(DOCUMENT PASSAGE Opens)
If one wants to view the file contents, then one must read the file, which holds for either physical or computer files. Similarly, creating new file contents or modifying existing file information is accomplished by writing to the file.

After one has completed operations on a given file, it is returned to the file cabinet, to keep the work area neat (this helps one find the file when it is next needed). A similar situation holds for computer disk files, where one closes the file in order to deallocate file pointers assigned by the file I/O library and runtime module.

Additional file operations, such as changing file read/write permissions are also possible. However, these are within the purview of more advanced topics, and are not part of the basic file operations reviewed in these class notes.

5.3. PASCAL File I/O Commands.

The PASCAL language provides constructs for allocating or initializing, opening, reading, writing, and closing files. File addresses or references are expressed in terms of symbolic file handles, which are represented in PASCAL as names assigned to a given file. The following commands pertain:

ASSIGN statement:

Purpose: The ASSIGN statement provides a mechanism for linking a disk file to a symbolic name or file handle.

Syntax: ASSIGN( file-handle , file-pathname ) ;, where

file-handle

text

file-pathname is a DOS pathname of the file to be referenced by file-handle

Example:

VAR handle : text ;
    :
ASSIGN(handle,'A:/PROJECTS/PROJ-2.DAT');
    :

Notes: In the preceding example, the string constant 'A:/PROJECTS/PROJ-2.DAT' may be replaced by a string variable that contains the pathname. Also, the file referenced by this path must be a text file, as noted in the VAR statement that precedes the ASSIGN statement.

There are two types of file opening statements, one of which opens the file for reading (input), the other for writing (output).

RESET statement:

Purpose: The RESET statement opens a file for reading.

Syntax: RESET (file-handle) ; , where

file-handle

Example:

 RESET (handle);

REWRITE statement:

Purpose: The REWRITE statement opens a file for writing.

Syntax: REWRITE (file-handle) ; , where

file-handle

Example:

 REWRITE (handle);

PASCAL has two ways of reading or writing to a file. The READLN (or WRITELN) statement reads a sequence of characters terminated by a newline character or a carriage return, whereas the READ (WRITE) statement reads the file as a stream of characters. Since we have already covered the READLN and WRITELN statements in class, which we used to obtain input from (send output to) the computer keyboard (monitor), we herein discuss the READ and WRITE statements only. The syntax of READLN and WRITELN is symmetric to that of the READ and WRITE statements.
(DOCUMENT PASSAGE Closes)
According to the class notes on PASCAL file commands, which statement opens a file for writing?
(DATA BLOCK Opens)
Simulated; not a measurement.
{"material": "amorphous BeO on GaAs", "family": "amorphous insulators on silicon, germanium and other cubic channels", "design": {"channel": "GaAs", "host": "Be", "guest": null, "share": 0.5, "nitrogen": 0}, "what": "one periodic stack of amorphous BeO and GaAs(001), with two interfaces", "formula": "Be96Ga48As40O108", "method": "A stack is periodic, with two abrupt interfaces on GaAs(001), and has no native oxide, interlayer, hydrogen or fixed charge. Both of the channel's faces end in Ga. The insulator has just enough extra anions to take the electrons of the faces' cut bonds. The insulator was melted and quenched between the faces by the learned potential PET-MAD, with every mass set to 25 u, under restraints that keep the channel whole, its back bonds free of anions, the anions apart and the film unpolarised. Then r²SCAN relaxed it for up to about eight steps at one k-point, with the channel's inner planes held, and lined up the two sides by the potentials at their atoms. The insulator's edges are medians over 6 cells of the glass alone, which PET-MAD quenched and r²SCAN relaxed. They are from PBE0 with 1/ε∞ of exact exchange, in one snapshot of PET-MAD's zero-point and 300 K vibrations. The channel's edges are HSE06's at r²SCAN's lattice, with the valence edge raised as spin–orbit coupling raises r²SCAN's. The code is our DFT code, but for the channel's lattice and spin–orbit shift and the glass's ε∞, which are VASP's.", "check_against_measurements": {"summary": "This method failed its check, against internal photoemission from one group on 12 channels and photoemission from seven groups on silicon. Between channels, a change in the insulator's conduction edge over the channel's valence edge was 0.68 eV off (root mean square), where 0.5 was allowed and predicting no change gives 0.70. A change of insulator was 0.69 eV off for electrons, against 0.64, and 0.87 for holes, against 0.92. Without silica, both were about twice as far off as predicting no change. Against internal photoemission, the conduction edges of insulators other than silica lay 0.5 eV too low on silicon, on average, and 0.5 eV too high on germanium. Barriers for holes were 0.7 eV too high on average, and Al₂O₃'s and HfO₂'s on silicon 0.9 to 2.3 eV too high. Nine of the alloy channels weren't compared, SiGe among them. The channel's gap, which the barrier for electrons subtracts, is unchecked, as are the density, the permittivity and the bonds.", "properties": {}}, "caveats": ["The potential feels no long-range field, and it sets where the ions near the interface end up, and so the interface's dipole. Melting eight pairs again in r²SCAN moved their mean barriers by up to 0.7 eV, and the standard errors leave that out.", "A stack has a gap if r²SCAN gives it over 0.3 eV at its one k-point. The others are averaged in, and the mean is unsound if they are the majority.", "By our own rule, a cell is partly crystallised if its cations' strongest Bragg peak is over half a perfect crystal's. Glassy ones have 0.15 to 0.4 of it, and some lie between.", "The hybrid's gaps of these glasses can miss those of real films by about 2 eV either way. Silica's is 9.9 eV against a measured 8.9 (Afanas'ev and Stesmans, 2000)."], "this_stack": {"electron_barrier_ev": 2.673, "hole_barrier_ev": 4.43, "r2scan_gap_at_one_k_point_ev": 1.794}, "mean_of_all_stacks": {"electron_barrier_ev": 3.435, "hole_barrier_ev": 3.668, "percent_with_a_gap": 100.0}, "partly_crystallised":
(DATA BLOCK Closes)
▸ **SOLVED EXERCISE**:
The REWRITE statement.